• Exercise requirements: In the passage on lapis lazuli, which Persian word is likely to have been the stone's original name?

• Source passage:
----------------------------------------
1. Lapis Lazuli Meaning
2. History of Lapis Lazuli
3. Mask of Tutankhamun
4. What is Lapis Lazuli?
5. Fake Lapis Lazuli
6. Lapis Lazuli Healing Properties
7. Article Pictures
8  Shop Lapis Lazuli

Lapis Lazuli Meaning

The meaning of "lapis lazuli" is "stone from the sky" or "stone from heaven". 

"Lapis" is the Latin word for "stone".  "Lazuli" comes from the Latin word "lazulum" which came from the Arabic "lāzaward".

"Lāzaward" comes from the Persian word "lājevard".  All of these words relate to "sky" or "heaven" in reference to the stone's deep blue colour.

Lapis lazuli has a long history.  It was first mined and used by civilizations in the region of present-day Afghanistan and Pakistan. The Persian word "lājevard" is likely to have been the original name.

As lapis lazuli travelled along ancient trade routes and became more widely known, the Arabic word "lāzaward" would have emerged.  As the stone reached Europe the name would have changed from Arabic to Latin.

Although not related to the meaning of "lapis lazuli", the golden inclusions of pyrite have been likened to stars in the sky.

Today the word "azul" from the Latin "lazulum" is used in several languages for the colour "blue".
----------------------------------------
• Supplied information:

Computed values

Crystal & Space group & Case & Theory & Remark & Near-Fermi-level density of states (DOS, window half-width ≈ 0.4 eV) [states/eV per atom] \\
\hline
WAs$_{2}$ & C2/m & N substituting for As (N$_{\mathrm{As}}$) (6-fold site), 1 in 24 & DFT (PBEsol) & - & 0.407 \\
In$_{2}$Se & P$\bar{3}$m1 & Cd substituting for In (Cd$_{\mathrm{In}}$), 1 in 18 & HSE06 hybrid DFT & doubtful & 0.221 \\
Nb$_{2}$VMo & F$\bar{4}$3m & neutral Mo-on-Nb antisite (Mo$_{\mathrm{Nb}}$) (next to 4 Mo and 4 Nb), 32-atom cell & AM05 & - & 1.203 \\
θ-TaN & - & Re substituting for Ta (Re$_{\mathrm{Ta}}$), 1 in 18 & HSE06 hybrid DFT & - & 0.087 \\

- orthorhombic Rb2Cu2SSe in Amm2: MACE-MPA-0+D3(BJ) (machine-learned potential) (remark: without LO-TO splitting) highest zone-center phonon 402 cm⁻¹
- InAlP2 in I-42d: DFT (r2SCAN) (remark: without LO-TO splitting) highest zone-center phonon 439 cm⁻¹
- rhombohedral SrLi4P2 in R-3m: DFT (PBEsol) (remark: without LO-TO splitting) highest zone-center phonon 457 cm⁻¹
- cubic La4O in Pm-3m, (110) plane strained biaxially by -2.4%: hybrid DFT (HSE06) (remark: without LO-TO splitting) highest zone-center phonon 271 cm⁻¹
- rhombohedral Ga2PbBr6 in R3, (0001) plane strained biaxially by -4.5%: SevenNet-0+D3(BJ) (machine-learned potential) (remark: without LO-TO splitting) highest zone-center phonon 267 cm⁻¹
- Pt3Al in Pm-3m, +1.6% biaxial strain in the (110) plane: DFT (PBEsol) (remark: without LO-TO splitting) highest zone-center phonon 219 cm⁻¹
- orthorhombic LiSb3O4Cl2 in Amm2: DFT (PBEsol) (remark: without LO-TO splitting) highest zone-center phonon 560 cm⁻¹
- cubic LuIr4Au in F-43m: hybrid DFT (HSE06) (remark: without LO-TO splitting) highest zone-center phonon 244 cm⁻¹
- GaAl5PAs5 in P3m1: DFT (PBEsol) (remark: without LO-TO splitting) highest zone-center phonon 433 cm⁻¹
- rhombohedral SrZnO2 in R-3m, (10-10) plane strained biaxially by +1%: DFT (PBEsol) (remark: without LO-TO splitting) highest zone-center phonon 747 cm⁻¹
- orthorhombic BaCaCuAg in Amm2: PET-OMAD-S (machine-learned potential) (remark: without LO-TO splitting) highest zone-center phonon 155 cm⁻¹
- hcp Ru in P6_3/mmc, uniaxial [0001] strain of +1.5%: DFT (PBEsol) (remark: without LO-TO splitting) highest zone-center phonon 245 cm⁻¹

Computed values

cubic ZrN (+0.5% uniaxial strain parallel to [110]) was studied in DFT-PBEsol, where its λ_e-ph equals 0.697 and its mean free path of electrons at 300 K equals 6.022 nm. Measurements on unstrained ZrN (Fm-3m) find an electron–phonon coupling constant of 0.67.
Pt [Fm-3m] (-2.4% uniaxial strain along [110], other dimensions held) was studied in DFT-r2SCAN, where its λ_e-ph equals 0.632 and its mean free path of electrons at 300 K equals 5.818 nm. As measured, unstrained Pt (Fm-3m) has an electron–phonon coupling constant of 0.6 (empirical, from tunnelling, Tc and specific heat).
NbP [Cmcm] was studied in DFT-PBEsol, where its λ_e-ph equals 0.574 and its mean free path of electrons at 300 K equals 4.830 nm.
Within DFT-r2SCAN, B2 ZnCu (P = 4 GPa) is found to have a λ_e-ph of 0.273 and a mean free path of electrons at 300 K of 20.25 nm.
rock-salt LuS [Fm-3m] was studied in DFT-r2SCAN, where its λ_e-ph equals 0.898 and its mean free path of electrons at 300 K equals 3.519 nm.
α-Ti (under biaxial strain of -3.6% in the (0001) plane, other dimensions fixed) was studied in DFT-r2SCAN (remark: doubtful), where its λ_e-ph equals 0.499. Experiment gives unstrained Ti (P63/mmc) an electron–phonon coupling constant of 0.38 (by McMillan's formula, from Tc and Debye temperature, mu* = 0.13).
Within DFT-r2SCAN, TiN is found to have a λ_e-ph of 0.761 and a mean free path of electrons at 300 K of 3.700 nm.
rocksalt YAs was studied in DFT-r2SCAN (remark: doubtful), where its λ_e-ph equals 0.086 and its mean free path of electrons at 300 K equals 31.92 nm.
Within DFT-PBEsol, L12 SnPt3 (P = 2 GPa) is found to have a λ_e-ph of 0.237 and a mean free path of electrons at 300 K of 6.794 nm.
ordered Ta0.5Nb0.5W [F-43m] (fixed TaW2Mo cell) was studied in DFT-PBEsol, where its λ_e-ph equals 0.373.
Within DFT-PBEsol, WNbC [Pmn2_1] (fixed VWC cell) is found to have a λ_e-ph of 0.363 and a mean free path of electrons at 300 K of 9.001 nm.
Within DFT-PBEsol, NbW [Cmme] is found to have a λ_e-ph of 0.327 and a mean free path of electrons at 300 K of 12.13 nm.
Within DFT-r2SCAN, Ir (P = 10 GPa) is found to have a λ_e-ph of 0.397 and a mean free path of electrons at 300 K of 9.595 nm. In experiments on Ir (Fm-3m) at ambient pressure, the electron–phonon coupling constant is 0.34 (by McMillan's formula).
CsCl-type RuSc was studied in DFT-PBEsol, where its λ_e-ph equals 0.425 and its mean free path of electrons at 300 K equals 9.425 nm.
Within DFT-PBEsol, A15 Ta3Sb is found to have a λ_e-ph of 0.326 and a mean free path of electrons at 300 K of 6.351 nm.
Within DFT-PBEsol, body-centered cubic K is found to have a λ_e-ph of 0.125 and a mean free path of electrons at 300 K of 37.60 nm. When it is measured, the electron–phonon coupling constant is 0.13 (recommended thermodynamic lambda).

DFT results

- ZrRe3N6 (P63/mcm), neutral N vacancy (V_N), N-rich regime: r²SCAN formation enthalpy 0.04 eV
- Zr2BN (Cmcm): r²SCAN magnetic moment 0.00 μB per atom
- bismuth indate (I4/m): r²SCAN B0 44 GPa
- YPt2Al (P63/mmc), (10-16) surface plane: r²SCAN E_vac − EF 3.60 eV
- lithium aluminium oxide (I41/amd): HSE V/N 7.7 A^3/atom [expt.: LiAlO2 (P41212): volume 10.52 Å³/atom (diffraction)]
- Li3Zn4SbS8 (P-4), (001) surface plane: r²SCAN surface energy σ 0.52 J m-2
- α-quartz-type gallium(III) arsenate, gap: G0W0: the Bethe-Salpeter equation (on r2SCAN's bands) Bethe-Salpeter binding energy Eb of the first singlet exciton 0.822 eV, splitting between the lowest singlet and the first non-dark singlet 0.000 meV, exciton singlet–triplet splitting 345.8 meV
- Th2Ru2In (Cmmm): GGA-PBEsol shear modulus G 39 GPa, Young's modulus E 103 GPa
- Bi4Mo2O11(O2) (P1): r2SCAN+rVV10 area-normalized exfoliation energy 33.2 meV Å⁻², exfoliation energy without dispersion correction 15.4 meV Å⁻²
- PaHfC2 (R-3m): r²SCAN ΔEf -0.78 eV/atom
- K2BaGeTe4 (P-421c): r²SCAN magnetic moment 0.00 μB per atom
- BiCu2SbSe2S2 (Pmn21): r2SCAN+D4 B0 53 GPa
- CsRh3PtGe3 (Cmmm): r²SCAN B0 56 GPa
- plumbous oxide (Imma), (011) surface plane: r²SCAN surface energy σ 0.13 J m-2
- Er3Ru2Ge3 (Cmcm): r²SCAN density ρ 9.83 g/cm^3, density of states at the Fermi level 0.36 per eV per atom
- Ni2GaSn (Pmn21): r2SCAN+rVV10 density ρ 8.99 g/cm^3, formation energy ΔEcp relative to the most competing phases 97 meV/atom, cohesive energy Ec 4.32 eV/atom, density of states at the Fermi level 0.40 per eV per atom
- NaBa5As2O (I4/mcm): r2SCAN+rVV10 (remark: the magnetic order is undecided) magnetic moment 0.10 μB per atom
- tetrachloroplumbane (C2/c): r2SCAN+rVV10 ΔEf -0.85 eV/atom
- Hf8Si5P4S (Cmcm): r²SCAN density ρ 9.23 g/cm^3, formation energy ΔEcp relative to the most competing phases 61 meV/atom, cohesive energy Ec 6.11 eV/atom, density of states at the Fermi level 0.33 per eV per atom
- chalcopyrite zinc tin nitride (I-42d): r2SCAN+rVV10 density ρ 6.57 g/cm^3, formation energy ΔEcp relative to the most competing phases 7 meV/atom, cohesive energy Ec 3.80 eV/atom
- PtCd (Pmma): r²SCAN V/N 17.1 A^3/atom
- YHf6N9 (R-3): r2SCANh ΔEf -1.86 eV/atom
- W3TeSe5 (Cm): r2SCAN+rVV10 V/N 21.7 A^3/atom
- LuSiO2N (C2/c): HSE theoretical bandgap 5.58 eV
DFT results

According to r²SCAN+D3(BJ), GeSn2N4 in P21/m (remark: doubtful: it includes the strain energy of another functional's geometry) has a ΔE$_f$ of 0.08 eV/atom.
As measured, CrSb (P63/mmc) has a formation enthalpy of -5.999 kJ/mol (powder, 298 K, high-temperature direct synthesis calorimetry). At the PBE level, NiAs-type CrSb (remark: doubtful: it includes the strain energy of another functional's geometry) shows a ΔE$_f$ of 0.12 eV/atom.
At the PBE level, orthorhombic W$_3$V$_2$ZrSi$_3$ in Amm2 (remark: doubtful: it includes the strain energy of another functional's geometry) shows a ΔE$_f$ of -0.32 eV/atom.
According to r²SCAN, CdSn3O4 in Amm2 (remark: doubtful: it includes the strain energy of another functional's geometry) has a ΔE$_f$ of -1.31 eV/atom.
| Formula | Symmetry | Method | Result |
|---|---|---|---|
| Ag1 Ca1 F6 | P-1, #2 | r²SCAN | linear pressure coefficient of Eg 9.5 meV/GPa; computed volumetric deformation potential of the energy gap -0.39 eV; computed aV (lowest direct gap) -0.39 eV; volume scaling exponent of the magnetic moment -0.01; bulk modulus (K) 40.8 GPa |
| rhenium nitride tetrachloride (ReNCl4) | I4, #79 | r2SCAN+rVV10 | linear pressure coefficient of Eg -84.0 meV/GPa; computed volumetric deformation potential of the energy gap 1.30 eV; computed aV (lowest direct gap) 0.80 eV; bulk modulus (K) 15.5 GPa |
| Ba4 Co1 O10 Ti2 | Cmce, #64 | r2SCAN+U | linear pressure coefficient of Eg -21.5 meV/GPa; computed volumetric deformation potential of the energy gap 2.24 eV; computed aV (lowest direct gap) 2.26 eV; volume scaling exponent of the magnetic moment 0.77; bulk modulus (K) 104 GPa |
| C4H14Br2N2 | P21/c, #14 | r2SCAN+rVV10 | linear pressure coefficient of Eg 158 meV/GPa; computed volumetric deformation potential of the energy gap -2.42 eV; computed aV (lowest direct gap) -2.68 eV; bulk modulus (K) 15.3 GPa |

At the r2SCAN+rVV10 level, Sr4InS5 [I4] shows a mean Sr Bader volume of 18.6 Å³, a mean In Bader volume of 22.3 Å³ and a mean S Bader volume of 33.5 Å³.
At the DFT (r2SCAN) level, Al<sub>2</sub>C [No. 164] shows a mean Al Bader volume of 9.2 Å³ and a mean C Bader volume of 18.4 Å³.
r2SCAN+rVV10 gives CeBr2Cl (Cmcm) an electron density of states mass of 37 m_e, an effective density of conduction states at 300 K of 5.7e+21 per cm³, a distance to the next conduction band of its spin of 0.00 eV, a hole density of states mass of 38 m_e, an effective density of valence states at 300 K of 6e+21 per cm³ and a distance to the next valence band of its spin of 0.00 eV.
DFT-r2SCAN predicts that the 119Sn nuclear gamma resonance (NGR) spectrum of Ti2Nb3Sn2 (No. 12) has an isomer shift against CaSnO3 or SnO2 (Sn) of 1.58 mm/s, a quadrupole splitting (Sn) of 0.45 mm/s, a field gradient Vzz (Sn) of -5.28 ×10²¹ V/m² and a field gradient's asymmetry (Sn) of 0.43.
DFT-r2SCAN gives Ce2O2S (No. 164) an electrons per atom (filled shells, S 3p) of 4.7 and a band centre from the valence band top (filled shells, S 3p) of -3.83 eV.
r2SCAN+rVV10 gives BaPd2As (No. 141) a colour CIELAB (L*) of 68, a colour CIELAB (a*) of 2, a colour CIELAB (b*) of 2 and a colour CIELAB (C*) of 3.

| crystal | system | functional | remark | oxygen-17 quadrupolar coupling C_Q [MHz] |
|---|---|---|---|---|
| amorphous-phase InGaZnO$_4$ | O atom (bonded to 2 In, 1 Ga and 1 Zn; 2.98 Å from the defect) at an O vacancy (charge 0; the missing O was bonded to 2 Ga and 1 Zn; nearest metals Ga at 1.6 Å, Zn at 1.6 Å, Ga at 1.7 Å, Zn at 3.1 Å and In at 3.3 Å) | LAK on r2SCAN geometries | such values missed their lab check; a learned potential made the glass | 2.08 |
Calculated properties

DFT-r2SCAN run on TaWSi4 (P6422) finished: net magnetic moment μ = 0.00 μ_B/atom
DFT-r2SCAN run on radium hafnium nitride (RaHfN₂) (I4̄2d, no. 122) finished: mass per unit volume = 8.94 g/cc, decomposition energy (negative if stable) = 57 meV/atom, E_coh = 5.76 eV per atom
DFT-r2SCAN run on barium iridium oxide (BaIr₃O₆) (Cmcm, no. 63) finished: atomic volume = 15.3 A^3/atom
r²SCAN+rVV10 run on calcium magnesium cadmium sulfide (Ca₂MgCdS₄) (P4/mmm, no. 123) finished: shallow-donor binding energy in the hydrogenic effective-mass approximation = 4.1 meV, effective Bohr radius of a hydrogenic donor = 65.4 angstrom, static permittivity ε_s in the screened Coulomb potential of a point charge = 26.8
DD-r²SCANH with spin-orbit coupling run on vanadium tungsten oxide (V₂W₂O₁₁) (R3̄m, no. 166) finished: smallest vertical gap relative to the band gap E_g, both from DD-r2SCANH = 0.01 eV
DFT-r2SCAN run on intermetallic HfFe₆Sn₆ (P6/mmm, no. 191) finished: net magnetic moment μ = 0.00 μ_B/atom
r²SCAN+rVV10 run on InAlTe2 (P63mc) finished: G-modulus = 15 GPa, modulus of elasticity = 37 GPa
DFT-r2SCAN run on Fe₃Si (triiron silicide) (Pm3̄n, no. 223) finished: mass per unit volume = 6.97 g/cc, decomposition energy (negative if stable) = -28 meV/atom, E_coh = 4.88 eV per atom, total density of states (TDOS) at E_F = 0.39 per eV per atom; vs experimental value: Fe3Si (Fm-3m): density 7.24 g/cm³ (X-ray)
DFT-r2SCAN run on intermetallic AuIn (P6₃/mmc, no. 194) finished: atomic volume = 22.3 A^3/atom
r²SCAN+D4 run on (110) Hf₂O₂N surface (Immm, no. 71) finished: E_surf = 2.36 J/m2
DFT-r2SCAN run on dysprosium magnesium germanide (Dy₄Mg₇Ge₆) (C2/m, no. 12), (314̄) face finished: WF = 3.79 eV
r²SCAN+rVV10 run on CsPS₄ (C222₁, no. 20) finished: self-trapping energy of the hole polaron = 0.24 eV, self-trapped hole level depth = 0.78 eV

FeAl2CrO6 (R3) was studied in r²SCAN+U, where its shear modulus equals 129.3 GPa and its Young's modulus of elasticity equals 328 GPa.
Within r2SCAN, AlBN2 (I-42d) is found to have a formation energy of -1.23 eV per atom.
CsSnF3 (R3m) was studied in HSE06+D3, where its computed smallest direct band-gap energy E_g,dir equals 4.21 eV, its mass density equals 4.58 g cm⁻³ and its E_hull (compound itself excluded from the hull) equals 66 meV/atom.
SrLu2Te4 (C2/m) was studied in r²SCAN+rVV10, where its mass density equals 6.42 g cm⁻³, its E_hull (compound itself excluded from the hull) equals 17 meV/atom and its cohesive energy per atom equals 4.70 eV per atom.
Bi4FeSe4 (P-3m1) was studied in r2SCAN, where its volume equals 29.4 A^3/atom.
Tl4GeTe3 (I4/mcm) was studied in r²SCAN+rVV10, where its volume equals 30.4 A^3/atom.
Within r2SCAN, TaFeCoGe (F-43m) is found to have a total magnetic moment per atom of 0.50 μB per atom.
Within r2SCAN, Na10Ba2O7 (Cm) is found to have a computed band gap of 2.32 eV.
K2Cu8S7 (Imm2) was studied in r2SCAN, where its formation energy equals -0.49 eV per atom.
Within HSE06, Na2CdO2 (Cc) is found to have a computed band gap of 2.16 eV.
Within r2SCAN, LaPtO3 (P21/c) is found to have a total magnetic moment per atom of 0.00 μB per atom.
Within r2SCAN, NaH2PO4·H2O (Pna21) is found to have a mass density of 2.11 g cm⁻³, an E_hull (compound itself excluded from the hull) of 1 meV/atom and a cohesive energy per atom of 4.23 eV per atom. As measured, NaH2PO4·H2O (Pna21) has a density of 2.04 g/cm³ (orthorhombic).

Calculated properties

According to r2SCAN, tetragonal Ho2 In1 Pd2 (space group P4/mbm) has a shear modulus G of 37.4 GPa, a modulus of elasticity of 99.2 GPa, a Poisson's ratio (μ) of 0.33, a mass density of 10.2 g cm⁻³, a bulk modulus under hydrostatic loading of 95.9 GPa and a universal elastic anisotropy (A<sub>U</sub>) of 0.26.
According to r²SCAN+rVV10, monoclinic Al2 Mn1 Te6 Tl3 (space group C2/m) has a density of electronic states at ε<sub>F</sub> of 0.30 per eV per atom.
At the r2SCAN level, orthorhombic Cu5 La2 Pt1 (space group Cmcm) shows a width of the hyperbolic frequency range of 0.00 eV and a mean ε2 over 800–2500 nm (interband only, no Drude term) of 44.
At the r2SCAN level, Sc3Ni2Si3 (space group Cmcm) shows a shear modulus G of 81.9 GPa, a modulus of elasticity of 203 GPa, a Poisson's ratio (μ) of 0.24, a mass density of 4.47 g cm⁻³, a bulk modulus under hydrostatic loading of 130 GPa and a universal elastic anisotropy (A<sub>U</sub>) of 0.05.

Computed values

iseite (Mn₂Mo₃O₈) by vdW-DF3-opt2 => spin magnetic moment of Mn 3.85 μ_B, spin magnetic moment of Mo 0.01 μ_B [lab value: ordered moment 4.2 μB (for Mn, with the two Mn sites' moments constrained to be equal, at 2 K, by neutron diffraction, on a powder)]
Sr₂Co₂O₅ in Ima2, #46 by HSEsol => formation energy -2.12 eV atom⁻¹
----------------------------------------
• Written answer: "Lājevard."